The Senate defeated a bid by Alaska Republican Lisa Murkowski to neuter the Environmental Protection Agency's ability to regulate greenhouse gas emissions by a vote of 53-47 vote on Thursday afternoon. Advocates for action on climate change chalked it up as a win—but it wasn't without some blood.
Six Democrats crossed over and sided with Republicans on the bill: Mary Landrieu (La.), Blanche Lincoln (Ark.), Ben Nelson (Neb.), Mark Pryor (Ark.), Evan Bayh (Ind.) , and Jay Rockefeller (W.Va.).
The vote came after six hours of debate. Murkowski painted the effort as move to protect the economy from regulations she thinks would be crippling. It would just take away the EPA's ability to act "while we work on a more responsible solution," said Murkowski. Other Republicans chose to stick with the argument that greenhouse gases aren't a problem and anyone who believes they are is perpetrating a hoax on the public.
Most among the Democrats portrayed the resolution of disapproval as a bid to protect big polluters. "This is the moment," said California Democrat Barbara Boxer. "Two sides: protecting polluters or protecting our families."
But among the Democrats, there was also Rockefeller, who stated, among other things, that he doesn't care about the Environmental Protection Agency or the Supreme Court, whose 2007 decision directed the EPA to reach a determination about whether or not greenhouse gases pose a threat to humans.
Enviro groups cheered the win, while casting scorn upon the "yes" voters. "The Senators who voted for this resolution should be ashamed of themselves," said Gillian Caldwell, campaign director for 1Sky.
Although some enviro groups, and even Murkowski, insisted that this is "not a referendum on any other legislation pending in the Senate" (i.e., a climate and energy package that may or may not come to a vote later this year), it could still be cast that way.

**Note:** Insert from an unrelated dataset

First-principles data

Within transition-state theory on optB88-vdW//r2SCAN+rVV10, the reaction Hf(NMe2)4 → C8H23HfN4* + H* (by C-H scission; Hf(NMe2)4 = tetrakis(dimethylamido)hafnium) at a full inhibitor layer of N,N-dimethylaniline (bound by PhNMe2 → C8H10N* + ½ H2; 2.0 per nm²), less one molecule per cell, on clean W(110) surface (10 Pa gas pressure, 1.48 nm² cell) (remark: not checked against measurements; with estimated vibrations) is found to have an activation energy of the reaction from the adsorbed state, from the local Arrhenius slope at 250 °C of 0.56 eV, a log10 k_fwd (k_fwd in s⁻¹, adsorbed reactant) at 250 °C of 7.7, a log10 of the reverse rate constant in s⁻¹ at 250 °C of 1.6 and a base-10 logarithm of the reactive sticking coefficient, 250 °C of -6.4. Within transition-state theory on optB88-vdW//r2SCAN+rVV10, the reaction N-H* + HfCl4 → N-HfCl3* + HCl at a full inhibitor layer of butanoic acid (bound by nPrCOOH + NH2* → C4H7O2* + NH3; 4.3 per nm²) on amorphous Si3N4, surface groups: 4.3 NH2/nm² + 4.3 NH/nm² (10 Pa gas pressure, 1.16 nm² cell) (remark: not checked against measurements; from a constrained structure, not a true saddle; its edge-sharing tetrahedra may be unusually reactive; one patch of a glass that a learned potential made; the slab has a lower form; the true top may be higher; with estimated vibrations) is found to have an activation energy of the reaction from the adsorbed state, from the local Arrhenius slope at 250 °C of 1.42 eV, a log10 k_fwd (k_fwd in s⁻¹, adsorbed reactant) at 250 °C of -0.6 and a base-10 logarithm of the reactive sticking coefficient, 250 °C of -8.2. Within transition-state theory on ωB97M-V//r2SCAN+rVV10, the reaction O-H* + Ru(EtCp)2 → O-Ru(EtCp)* + EtCpH (Ru(EtCp)2 = bis(ethylcyclopentadienyl)ruthenium) at a full inhibitor layer of (dimethylamino)trimethylsilane (bound by SiMe3(NMe2) + H* → SiC3H9* + C2H7N; 0.7 per nm²) on model SiOCH: methylated a-SiO2, 2.8 Si-CH3 nm⁻², 1.4 OH nm⁻² (10 Pa gas pressure, 1.45 nm² cell) (remark: not checked against measurements; one patch of a glass that a learned potential made; the slab may have a lower form; with estimated vibrations) is found to have an activation energy of the reaction from the adsorbed state, from the local Arrhenius slope at 250 °C of 2.70 eV, a log10 k_fwd (k_fwd in s⁻¹, adsorbed reactant) at 250 °C of -12.8, a log10 of the reverse rate constant in s⁻¹ at 250 °C of 7.2, an Arrhenius desorption energy E_des of the gaseous product, T = 250 °C of 1.16 eV, a 250 °C desorption rate constant of the gaseous product, as log10(k/s⁻¹) of 8.1 and a base-10 logarithm of the reactive sticking coefficient, 250 °C of -24.3. Within transition-state theory on ωB97M-V//r2SCAN+rVV10, the reaction [C5H13O2Si]* + Hf(MeCp)2Me(OMe) → Me* + [C5H13O2Si]Hf(MeCp)2(OMe)* (Hf(MeCp)2Me(OMe) = methoxo(methyl)bis(methylcyclopentadienyl)hafnium) at a full inhibitor layer of trimethoxy(propyl)silane (bound by Si(nPr)(OMe)3 + H* → SiC5H13O2* + CH4O; 2.5 per nm²) on a-HfO2 with an OH site density of 6.7 sites/nm² (10 Pa gas pressure, 1.19 nm² cell) (remark: not checked against measurements; from a constrained structure, not a true saddle; one patch of a glass that a learned potential made; with estimated vibrations) is found to have an activation energy of the reaction from the adsorbed state, from the local Arrhenius slope at 250 °C of 3.13 eV, a log10 k_fwd (k_fwd in s⁻¹, adsorbed reactant) at 250 °C of -19.4 and a base-10 logarithm of the reactive sticking coefficient, 250 °C of -29.8. The reaction C3H7Cl2Si* + H2 → C3H8Cl2Si + H* at a full inhibitor layer of trichloro(propyl)silane (bound by Si(nPr)Cl3 + H* → SiC3H7Cl2* + HCl; 2.7 per nm²) on a-Al2O3 with an OH site density of 7.2 sites/nm² (10 Pa gas pressure, 1.11 nm² cell) was studied in transition-state theory on rev-vdW-DF2//r2SCAN+rVV10 (remark: r2SCAN+rVV10 missed its lab check on layers' densities and losses; a higher saddle may lie on the way; one patch of a glass that a learned potential made; other bonds change too; the slab has a lower form), where its activation energy of the reaction from the adsorbed state, from the local Arrhenius slope at 250 °C equals 2.08 eV, its log10 k_fwd (k_fwd in s⁻¹, adsorbed reactant) at 250 °C equals -9.9, its log10 of the reverse rate constant in s⁻¹ at 250 °C equals 6.2 and its base-10 logarithm of the reactive sticking coefficient, 250 °C equals -22.3. The reaction Ru(tmm)(CO)3 → C7H5O3Ru* + H* (by C-H scission; Ru(tmm)(CO)3 = tricarbonyl(trimethylenemethane)ruthenium) at a full inhibitor layer of bis(dimethylamino)dimethylsilane (bound by SiMe2(NMe2)2 → SiC6H17N2* + ½ H2; 0.7 per nm²) on clean Co(0001) surface (10 Pa gas pressure, 1.47 nm² cell) was studied in transition-state theory on r2SCAN+rVV10 (remark: not checked against measurements; with estimated vibrations), where its activation energy of the reaction from the adsorbed state, from the local Arrhenius slope at 250 °C equals 0.59 eV, its log10 of the forward prefactor in s⁻¹ at 250 °C, with the adsorbed state as the initial state equals 12.8, its log10 k_fwd (k_fwd in s⁻¹, adsorbed reactant) at 250 °C equals 7.1, its log10 of the reverse rate constant in s⁻¹ at 250 °C equals 9.4 and its base-10 logarithm of the reactive sticking coefficient, 250 °C equals 0.0. The reaction PhNMe2 → C8H10N* + H* (by C-H scission, on the surface's metal atoms; PhNMe2 = N,N-dimethylaniline) on bare TiN(100) (1.16 nm² cell, gas at 10 Pa) was studied in transition-state theory on rev-vdW-DF2//r2SCAN+rVV10 (remark: this method missed its lab check on sticking probabilities), where its activation energy of the reaction from the adsorbed state, from the local Arrhenius slope at 250 °C equals 1.54 eV, its log10 k_fwd (k_fwd in s⁻¹, adsorbed reactant) at 250 °C equals -2.3, its log10 of the reverse rate constant in s⁻¹ at 250 °C equals 7.3 and its base-10 logarithm of the reactive sticking coefficient, 250 °C equals -10.2. Within transition-state theory on HSE06-D3(BJ)//r2SCAN+rVV10, the reaction OH* + AcOH → OAc* + H2O (AcOH = acetic acid) on Cu2O(100) with 5.6 bridging OH per nm² (a model of copper's native oxide) (1.43 nm² cell, gas at 10 Pa) (remark: r2SCAN+rVV10 missed its lab check on sticking probabilities) is found to have an activation energy of the reaction from the adsorbed state, from the local Arrhenius slope at 250 °C of 0.45 eV, a log10 k_fwd (k_fwd in s⁻¹, adsorbed reactant) at 250 °C of 8.2, a log10 of the reverse rate constant in s⁻¹ at 250 °C of 12.2 and a base-10 logarithm of the reactive sticking coefficient, 250 °C of -1.5. Within transition-state theory on r2SCAN+rVV10, the reaction Si-H* + AsH3 → Si-AsH2* + H2 on H-passivated Si(110) with a single H bonded to every outermost Si atom (10 Pa gas pressure, 1.25 nm² cell) (remark: this method missed its lab check on sticking probabilities) is found to have an activation energy of the reaction from the adsorbed state, from the local Arrhenius slope at 250 °C of 1.99 eV, a log10 of the forward prefactor in s⁻¹ at 250 °C, with the adsorbed state as the initial state of 11.6, a log10 k_fwd (k_fwd in s⁻¹, adsorbed reactant) at 250 °C of -7.6, a log10 of the reverse rate constant in s⁻¹ at 250 °C of -12.0 and a base-10 logarithm of the reactive sticking coefficient, 250 °C of -21.1. Within transition-state theory on r2SCAN+rVV10, the reaction Ru(tmm)(CO)2* + H2 → Ru(tmm)(CO)2(H2) (which leaves the surface) on AlN(0001), with NH2 on three in four of the top Al atoms and NH3 on the rest, carrying the product of Ru(tmm)(CO)3 → Ru(tmm)(CO)2* + CO (10 Pa gas pressure, 1.00 nm² cell) (remark: not checked against measurements; the polar slab has an unscreened field; the precursor's own reaction is doubtful) is found to have an activation energy of the reaction from the adsorbed state, from the local Arrhenius slope at 250 °C of 0.82 eV, a log10 of the forward prefactor in s⁻¹ at 250 °C, with the adsorbed state as the initial state of 12.0, a log10 k_fwd (k_fwd in s⁻¹, adsorbed reactant) at 250 °C of 4.1, a log10 of the reverse rate constant in s⁻¹ at 250 °C of 6.4 and a base-10 logarithm of the reactive sticking coefficient, 250 °C of -8.3. The reaction Mo(MeCp)(CO)2(NO) → Mo(MeCp)(CO)(NO)* + CO* (Mo(MeCp)(CO)2(NO) = dicarbonyl(methylcyclopentadienyl)(nitrosyl)molybdenum) on clean Cu(111) surface (10 Pa gas pressure, 0.88 nm² cell) was studied in transition-state theory on rev-vdW-DF2//r2SCAN+rVV10 (remark: this method missed its lab check on sticking probabilities; a lower path may exist; the saddle may be that of another motion; with estimated vibrations), where its activation energy of the reaction from the adsorbed state, from the local Arrhenius slope at 250 °C equals 0.50 eV, its log10 k_fwd (k_fwd in s⁻¹, adsorbed reactant) at 250 °C equals 8.5, its log10 of the reverse rate constant in s⁻¹ at 250 °C equals 3.6 and its log10(r_fwd / s⁻¹) per site at 250 °C, reverse reaction neglected equals 0.9. The reaction MoCl5 → MoCl3* + Cl* + Cl* (in which further bonds part too) on bare TiSi2(001) in the C54 phase (10 Pa gas pressure, 1.57 nm² cell) was studied in transition-state theory on rev-vdW-DF2//r2SCAN+rVV10 (remark: this method missed its lab check on sticking probabilities; other bonds change too; the slab has a lower form), where its activation energy of the reaction from the adsorbed state, from the local Arrhenius slope at 250 °C equals 0.22 eV, its log10 k_fwd (k_fwd in s⁻¹, adsorbed reactant) at 250 °C equals 10.6, its log10 of the reverse rate constant in s⁻¹ at 250 °C equals 5.6 and its base-10 logarithm of the reactive sticking coefficient, 250 °C equals 0.0. Within transition-state theory on rev-vdW-DF2//r2SCAN+rVV10, the reaction O-H* + SiMe2(NMe2)2 → O-SiMe2(NMe2)* + HNMe2 (SiMe2(NMe2)2 = bis(dimethylamino)dimethylsilane) on amorphous TiO2 with 4.1 OH per nm² (1.46 nm² cell, gas at 10 Pa) (remark: this method missed its lab check on sticking probabilities; one patch of a glass that a learned potential made; the saddle may be that of another motion) is found to have an activation energy of the reaction from the adsorbed state, from the local Arrhenius slope at 250 °C of 0.40 eV, a log10 k_fwd (k_fwd in s⁻¹, adsorbed reactant) at 250 °C of 7.6, a log10 of the reverse rate constant in s⁻¹ at 250 °C of -0.8 and a base-10 logarithm of the reactive sticking coefficient, 250 °C of -3.6. The reaction MoO2Cl2 → MoO2Cl* + Cl* at a full inhibitor layer of 3-hexyne (bound by hexyne → C6H9* + ½ H2; 3.0 per nm²) on clean Pt(111) surface (10 Pa gas pressure, 1.67 nm² cell) was studied in transition-state theory on r2SCAN+rVV10 (remark: not checked against measurements; an unconfirmed saddle; with estimated vibrations), where its activation energy of the reaction from the adsorbed state, from the local Arrhenius slope at 400 °C equals 2.08 eV, its log10 of the forward prefactor in s⁻¹ at 400 °C, with the adsorbed state as the initial state equals 12.3, its log10 k_fwd (k_fwd in s⁻¹, adsorbed reactant) at 400 °C equals -3.3, its log10 of the reverse rate constant in s⁻¹ at 400 °C equals 9.3 and its log10(r_fwd / s⁻¹) per site at 400 °C, reverse reaction neglected equals -11.2. Within transition-state theory on rev-vdW-DF2//r2SCAN+rVV10, the reaction HfI4 → HfI3* + I* at a full inhibitor layer of acetic acid (bound by AcOH → C2H3O2* + ½ H2; 7.6 per nm²) on clean Ru(0001) surface (10 Pa gas pressure, 1.57 nm² cell) (remark: not checked against measurements; from a constrained structure, not a true saddle; the inhibitors move aside, over an unknown barrier; the top may be a constrained point on the way into the layer; with estimated vibrations) is found to have an activation energy of the reaction from the adsorbed state, from the local Arrhenius slope at 250 °C of 1.38 eV, a log10 k_fwd (k_fwd in s⁻¹, adsorbed reactant) at 250 °C of -0.3, a log10 of the reverse rate constant in s⁻¹ at 250 °C of -4.5 and a base-10 logarithm of the reactive sticking coefficient, 250 °C of -15.1. Within transition-state theory on rev-vdW-DF2//r2SCAN+rVV10, the reaction Hacac → C5H7O2* + H* (by C-H scission; Hacac = acetylacetone (enol)) on bare Mo(110) (1.12 nm² cell, gas at 10 Pa) (remark: this method missed its lab check on sticking probabilities) is found to have an activation energy of the reaction from the adsorbed state, from the local Arrhenius slope at 250 °C of 0.10 eV, a log10 k_fwd (k_fwd in s⁻¹, adsorbed reactant) at 250 °C of 12.2, a log10 of the reverse rate constant in s⁻¹ at 250 °C of 5.8 and a base-10 logarithm of the reactive sticking coefficient, 250 °C of 0.0.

Senators may yet decide to move forward with a bill regulating carbon dioxide. That is what the Obama administration and many others have repeatedly stated would be the ideal situation anyway.
But very few of those voting for today's resolution have expressed much enthusiasm about the Senate passing a new law this year. While Murkowski's loss might make some folks optimistic, it still means that there are 41 Republicans and six Democrats who think that it's okay to tell the EPA that science doesn't matter, and neither does the Supreme Court. It depends on how you want to look at it.